Development of multi-analyte responsive sensors: optical discrimination of arsenite and arsenate ions, ratiometric detection of arsenite, and application in food and water samples

Abstract

5-Nitro-2-furaldehyde based Schiff base chemosensors, N4R1–N4R3 with varying strengths of electron-withdrawing groups were developed for the discriminatory sensing of arsenite and arsenate ions in semi-aqueous media. Receptor N4R1 distinguished arsenite (AsO₂⁻) and arsenate (AsO₄³⁻) anions colorimetrically in 30% aq. acetonitrile (MeCN) with a detection limit of 18 ppb for arsenite. N4R1–N4R3 also detected phosphate, arsenite and arsenate in 30% aq. dimethyl sulfoxide (Me₂SO) solution and the selectivity for arsenite over arsenate was achieved at 50% aq. Me₂SO solution with a noticeable bathochromic shift near 200 nm. All three receptors exhibited ratiometric detection for arsenite and were identified as stable over the 6–12 pH range. The computed high binding constants of the receptors N4R1–N4R3 for inorganic arsenic anions and phosphate in the range of 10⁶ M⁻¹ exposed the receptor's higher potential in the sensing process. Hydrogen bonding interaction followed by deprotonation and the ICT mechanism on binding with arsenite/arsenate/phosphate was confirmed by UV-vis and ¹H-NMR titration, electrochemical studies, density functional theory studies, and mass spectral analysis.

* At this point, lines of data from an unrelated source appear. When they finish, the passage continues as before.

Simulation summary

PBEsol predicts that Cu substituting for Ni in MgNiO2 [Pmmm, no. 47] (1 in 8) has a substitution energy of 0.45 eV.
PBEsol predicts that Ga substituting for Cd (site 1 of 5) in Cd5HgS3Se3 [Cm, no. 8] (1 in 15) has a substitution energy of 0.44 eV.
PET-OMAD-S (machine-learned potential) gives As substituting for S (site 1 of 3) in PtTa2S6 [C2/m, no. 12] (1 in 18) (remark: doubtful: it includes the strain energy of another functional's geometry) a substitution energy of 1.60 eV.
HSE06 predicts that Ag substituting for Cu in LaNi4Cu [F-43m, no. 216] (1 in 4) has a substitution energy of -0.02 eV.
r2SCAN gives Pb substituting for Tl in CaTl2O4 [Cmcm, no. 63] (1 in 12) a substitution energy of -0.56 eV.
PET-OMat-S (machine-learned potential) gives B substituting for Si in NaInSi2O6 [C2/c, no. 15] (1 in 8) a substitution energy of 3.52 eV.
HSE06 gives Pd substituting for Pt (next to 6 Mg and 3 Sc) in MgScPt [P31m, no. 157] (1 in 18) a substitution energy of 0.80 eV.
PBEsol predicts that Cu substituting for Zn (site 4 of 4) in Hg3Zn4Te7 [Cm, no. 8] (1 in 12) has a substitution energy of 0.86 eV.
PBEsol predicts that Co substituting for Si (site 6 of 9) in Sn2Si9C [P3m1, no. 156] (1 in 27) has a substitution energy of 1.29 eV.
SOGGA11 predicts that Ag substituting for Mg (9-fold site) in Mg2AuGa2 [C2/m, no. 12] (1 in 12) (remark: doubtful: it includes the strain energy of another functional's geometry) has a substitution energy of 0.93 eV.
optPBE-vdW predicts that P substituting for N (site 1 of 3) in a sheet of CuB2C8N8 (1 in 8) (remark: doubtful: it includes the strain energy of another functional's geometry) has a substitution energy of 1.17 eV.
MACE-MPA-0 (machine-learned potential) predicts that Ti substituting for Y in YCoSi [P4/nmm, no. 129] (1 in 8) has a substitution energy of 0.65 eV.
r2SCAN predicts that As substituting for Ge (next to 2 Ir and 2 Ni) in La2Ni3IrGe4 [Cmm2, no. 35] (1 in 12) has a substitution energy of -0.29 eV.
PBEsol predicts that S substituting for O (next to 1 Mg and 3 Mo) in MgMo2O5 [Cmcm, no. 63] (1 in 30) (remark: doubtful: the cells may differ in a second way, such as a distortion that only some of them made, so their differences needn't come from the stated change) has a substitution energy of 2.78 eV.
r2SCAN+D3(BJ) gives K substituting for Ba (12-fold site) in Ba2Ta2O7 [Cmcm, no. 63] (1 in 8) a substitution energy of 4.81 eV.
PET-OMat-S (machine-learned potential) gives Te substituting for I in Sr4AuN2I [R-3m, no. 166] (1 in 4) a substitution energy of 1.23 eV.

Computed values

wurtzite-structure AlN containing 25 at.% beryllium and 25 at.% germanium relative to total cations, σ = 0, single SQS configuration, Al24Be12Ge12N48 by HSE (remark: not checked against measurements) -> cell length a 3.043 Å, c-axis lattice parameter 4.909 Å
non-crystalline In-Zn oxide of metal composition In:Zn = 2:1, Zn atom (bonded to 4 O; 3.89 Å from the defect) at an O vacancy holding one H (charge +1; as H on metal; the missing O was bonded to 3 In and 1 Zn; nearest metals Zn at 1.8 Å, In at 2.1 Å, In at 2.3 Å, In at 2.6 Å and In at 3.4 Å) by HSE06 on r²SCAN geometries (remark: such values missed their lab check; a learned potential made the glass) -> ⁶⁷Zn NMR quadrupolar coupling parameter C_Q -18.0 MHz
shorted PbTiO3-based FeCAP (P4mm phase, (001) orientation) with V(001) electrodes, film: 17 cation layers, termination: TiO2, electrodes: V (bcc) strained to the film, model: abrupt single-domain by HSE06 band edges on the r²SCAN+rVV10 line-up (remark: this method missed its lab check; the electrode is strained by up to 7.9%; sensitive to the k-mesh; carriers spilled into the film in r2SCAN+rVV10, so barriers and fields reflect a pinned band edge, not the interface) -> conduction-band offset from the electrode Fermi level (P away from the interface) 0.46 eV, electron barrier Φe at the interface with positive bound polarization charge 0.18 eV, hole Schottky barrier height with polarization pointing away from the interface 2.43 eV, depth of the valence-band maximum below the electrode Fermi level (P toward the interface) 2.70 eV
SiHC(CH3)(NCH3)2(ads) on Co(0001) by rev-vdW-DF2 (remark: some starts fell apart, so it may be short-lived) -> minimum adsorbate–surface N–Co distance 1.97 Å, minimum adsorbate–surface Si–Co distance 2.25 Å, minimum adsorbate–surface H–Co distance 1.67 Å, longest C–N bond in the adsorbed species 1.51 Å, length of the C–C bond in the adsorbed state 1.53 Å, intramolecular C–Si bond length of the adsorbed species 2.09 Å
wurtzite-structure AlN containing 16.7 at.% calcium and 16.7 at.% zirconium relative to total cations, (0001) film, equibiaxial strain -2%, one SQS realization, cell contents Al32Ca8Zr8N48 by r²SCAN (remark: not checked against measurements) -> longitudinal sound velocity v33^D 8.57 km s⁻¹
hcp Ru (P63/mmc), V migration by the vacancy mechanism, path: the lowest for long-range travel, on Ru's site, paired with a vacancy of Ru by r²SCAN -> migration barrier 2.02 eV
isolated Ag atom on a suspended pristine 1T-ZrS2 monolayer, at the site where it adsorbs by r²SCAN+rVV10 (remark: the spin state depends on the k-mesh) -> Hirshfeld spin moment of Ag 0.01 μ_B, total spin magnetic moment 1 μ_B
Ga2O3 in the amorphous phase, O atom (bonded to 3 Ga; 2.56 Å from the defect) at interstitial H (charge +1; as a hydroxyl; nearest metals Ga at 2.2 Å, Ga at 2.3 Å, Ga at 2.6 Å, Ga at 2.9 Å and Ga at 2.9 Å) by r²SCAN (remark: such values missed their lab check; a learned potential made the glass; includes a lasting rearrangement of the glass) -> ¹⁷O quadrupole coupling constant (C_Q) 5.07 MHz, asymmetry parameter η of the electric field gradient tensor 0.79
CH2NCHC(CH2)O(a) → CH2C(O)CHNCH(a) + H(a) on the Cu(111) facet by rev-vdW-DF2 (remark: this method missed its lab check) -> barrier height from the adsorbed reactant to the transition state 1.33 eV
gaseous OsO2Cl⁺, singlet, cation of: chlorodioxoosmium by ωB97M-V//ωB97X-D3(BJ) -> relative electronic energy of the triplet (singlet = 0) 0.54 eV
CaSi (calcium monosilicide) (Cmcm, orthorhombic), V_CaV_Si by RPBE + transition-state theory with r²SCAN vibrations (remark: the same calculation in r2SCAN missed its lab check on diffusion in compounds; a lower path may exist; uses lower magnetic states in which it wasn't relaxed) -> log10 of the defect diffusion coefficient along the a axis in cm²/s at 300 °C -18.5
NH2 adsorbed on Al-terminated Al3Ti(110) by rev-vdW-DF2 (remark: this method missed its lab check) -> formation energy with NH3(g) and H2(g) as reference states -1.06 eV
Sb adatom defect in free-standing monolayer MoS2 (2H phase) by rev-vdW-DF2 (remark: such values missed their lab check) -> ε(+/0) − Ev 0.51 eV, Ec − ε(+/0) 1.22 eV, (+1/0) transition level referenced to vacuum -5.65 eV, ε(0/-) − Ev 1.72 eV, Ec − ε(0/-) 0.00 eV, (0/-1) transition level referenced to vacuum -4.44 eV
diamond cubic Si (Fd-3m), interstitial Tc, charge -1, spin 1, about Td symmetry, nucleus: Si with 4 Si at 2.35 to 2.36 Å, 8.17 Å from the atom with the most spin, mean of 12 alike by r²SCAN on HSE06 geometries (remark: sensitive to the k-mesh; the isotropic part lacks core polarization) -> ²⁹Si a_iso -2.88 MHz, anisotropic ²⁹Si hyperfine constant b (A∥ = a + 2b) -0.23 MHz
Si3N4 glass, reaction Si-N + H2S → Si-SH + H-N of one molecule with one Si-N bond, at a typical 1.74 Å bond making Si–N–Si angles of 109° and 130°, target Si bonded to 4 N, leaving N to 3 Si by rev-vdW-DF2 on r²SCAN+rVV10 geometries (remark: barely checked against measurements; a learned potential made the glass; other bonds change too; probably about 0.2 eV too low, to judge by coupled cluster on molecules; includes the molecule's move from another atom, where it may react more easily; the attacked bond doesn't fully break) -> ETS − E(lowest state of the molecule beside the bond) 0.87 eV
SiC (silicon carbide) (F-43m, cubic), Al substituting for C at the (110) antiphase boundary, with an in-plane translation away from the ideal structure, q = -1 by HSE06 on r²SCAN geometries (remark: not checked against measurements; the reference site may not be converged) -> segregation energy at the site closest to the fault plane (negative = bound) -3.813 eV
t-HfO2 (101) slab in vacuum (P42/nmc, 5 cation layers), indexed with a = 3.6 Å, b = 3.6 Å, c = 5.2 Å, coverage of 1 NH3 per 45 Å² on each surface by r²SCAN+rVV10 (remark: not checked against measurements; it may have no barrier to the lower form; sensitive to the arrangement of H; only metastable; the k-mesh can miss a band edge) -> ionisation energy (mean of both faces) 5.77 eV, mean electron affinity of the two faces 1.01 eV, computed band gap (counting any surface states) 4.76 eV
HfZrO4 (HZO) (Pc, monoclinic), Ti on the Hf site, ordered alloy, ground-state structure in each charge state by r²SCAN (remark: not checked against measurements) -> P_min (q = 0), lowest principal value of the elastic dipole tensor Pij (P > 0 for expansion) -7.1 eV, intermediate eigenvalue of the elastic dipole tensor in charge state 0 (positive for lattice expansion) -5.4 eV, largest principal value of the elastic dipole tensor in charge state 0 (positive for lattice expansion) -3.0 eV
cyclo[C(CHCH)CHCHCHCH]* → cyclo[C(CHC)CHCHCHCH]* + H* on Ir(111) by rev-vdW-DF2 -> stretched C-H bond length in the TS geometry (bond breaking) 1.54 Å, rigid-slab imaginary frequency at the first-order saddle point, given as a positive number 866 cm^-1, net QTAIM charge on the adsorbate in the transition state -0.43 e, change in forward activation energy on including zero-point energy -0.15 eV
non-crystalline In-Ga oxide of metal composition In:Ga = 1:5, In atom (neighbours O at 2.05, 2.10, 2.12, 2.18 and 2.27 Å; nearest metal Ga at 3.00 Å; 4.24 Å from the defect) at an O vacancy (charge +1; the missing O was bonded to 3 Ga; nearest metals Ga at 1.8 Å, Ga at 2.2 Å, Ga at 2.4 Å, Ga at 3.4 Å and Ga at 3.5 Å) by r²SCAN (remark: not checked against measurements; a learned potential made the glass; this method's Ga and In couplings were 30 to 70% too small in two measured radicals; the isotropic part lacks core polarization; this form is never the stable one in HSE06) -> ¹¹⁵In Fermi contact hyperfine coupling -15.8 MHz, smallest-magnitude principal value of the ¹¹⁵In hyperfine tensor -15.4 MHz, A_mid(¹¹⁵In) (hyperfine principal value of intermediate magnitude) -15.8 MHz, principal hyperfine parameter Aii of ¹¹⁵In (largest in magnitude) -16.2 MHz
amorphous SiO2 with 4.1 OH per nm², etch step (*O)2SiF2 + HCl(g) → (*O)SiClF2 + *OH (HCl breaking the Si-O back bond; once the site has reacted with 1 HF), at a site where one Si atom starts bonded to F at 1.57, F at 1.57, O at 1.61, O at 1.61 Å, 1.45 nm² cell by rev-vdW-DF2//r²SCAN+rVV10 (remark: not checked against measurements; one patch of a glass that a learned potential made; one site of one small amorphous model; the surface is metastable, as it has a lower form) -> E_ads before reaction (negative = bound) -0.48 eV, E(product) − E(separated reactants) -0.03 eV, reaction energy relative to the separated reactants, at the most favorable site found -0.13 eV
S⁻ production by DEA to gas-phase MoS2 with MoS as the neutral fragment by CCSD(T)//ωB97X-D3(BJ) (remark: not checked against measurements; some of this molecule's thresholds have a large triples correction) -> 0 K thermochemical threshold energy 2.69 eV
Σ13 (431)[-111] symmetric tilt grain boundary in bcc W by r²SCAN (remark: this method missed its lab check) -> grain boundary energy 2.544 J m⁻², interfacial excess volume per unit area 0.31 Å
gaseous Ir(acac)(C2H4), name: (acetylacetonato)(ethylene)iridium by ωB97M-V//ωB97X-D3(BJ) (remark: not checked against measurements) -> first vertical ionization energy 6.89 eV, adiabatic ionization potential 6.79 eV, electron affinity (vertical) 0.34 eV, adiabatic electron affinity EA_ad 1.24 eV, first VDE of the corresponding monoanion 1.77 eV
bare (110)-oriented molybdenum surface, intact adsorbed W(CO)6, surface coverage 0.89 nm⁻² by r²SCAN on r²SCAN+rVV10 geometries (remark: partly dissociated, with a bond stretched by over 18%) -> work function (WF) of the surface with the adsorbed species 5.02 eV
cementite-type Pd3P, r2SCAN cell and atomic positions, with b > a > c by LAK -> average carrier speed at the Fermi level 5.26 ×10⁵ m/s
Mo3Al (Pm-3n, cubic), (100) slab, outer planes as cut: AlMo2/Mo/AlMo2/Mo at depths of 0.0/1.2/2.5/3.7 Å by optB88-vdW//rev-vdW-DF2 (remark: not checked against measurements) -> specific surface energy (at mid-range chemical potentials) 2.69 J m⁻²
a Ge dangling bond (backed by two Ge and one O) near the interface of GeO2 on Ge(001), 0.9 Å into the Ge from interface 1, total charge 0, reaction: Ge-H + HF → Ge-F + H2 by r²SCAN (remark: one path at one site in one model; not checked against measurements) -> forward energy barrier 1.57 eV, activation energy of the reverse reaction 1.65 eV, ΔE_rxn -0.08 eV
InGaZnO4 (P2/m), N on O's site, with its cations ordered, on the O site with 2 Ga + 2 Zn neighbours at a mean 2.03 Å, net spin 1 μB at charge 0 and 0 μB at charge -1 by r²SCAN + one-dimensional multiphonon theory with HSE06 coupling (remark: other routes probably dominate; near or past the s-wave limit, so it only shows fast capture; depends on where the coupling is taken; such values missed their lab check badly, and real capture can be far faster) -> direct NMP hole capture cross section, 300 K, charge state -1 3.6e-14 cm²
aqueous half-reaction [MoF2(OH)3(H2O)]⁻ + H⁺ + e⁻ ⇌ [MoF2(OH)2(H2O)2]⁻ by PBE0-D3(BJ)/SMD//B3LYP-D4 with 12 explicit outer waters (remark: the method's mean absolute error on like measurements is 0.19 V) -> E° vs SHE -0.05 V
the gas-phase ion-pair formation e⁻ + ReCl4 → ReCl3⁺ + Cl⁻ + e⁻ by CCSD(T)//ωB97X-D3(BJ) (remark: not checked against measurements) -> 0 K thermochemical threshold energy 7.91 eV
one added water molecule (whole or as two hydroxyls) in amorphous In-Ga oxide (In:Ga = 3:1), at a site beside a void where it rests at charge 0 as two hydroxyls, with O bonded to Ga at 1.95 Å, In at 2.14 Å, In at 2.30 Å, and O bonded to Ga at 1.88 Å, In at 2.24 Å, Fermi level at the conduction band minimum, against water vapour by HSE06 (relaxed in HSE06) (remark: a learned potential made the glass; not checked against measurements, and a related check on crystals missed; without dispersion; one site in one model; includes a lasting rearrangement of the glass) -> E^f (q = 0) -0.89 eV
Simulation summary

Within LDA, Cd3HgS3Te (space group No. 25) is found to have a calculated minimum direct energy gap of 0.146 eV.
Within HSE06, Pd3InC (space group Pm-3m) is found to have a calculated band gap of 0.0 eV.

Fabrication of disposable paper strips and solid state sensing using silica gel were employed to conveniently detect arsenite and phosphate anions in real-life samples. The potential application of the receptors for detection in environmental and real-life samples was evaluated by analyzing food and water samples spiked with arsenite and phosphate anions.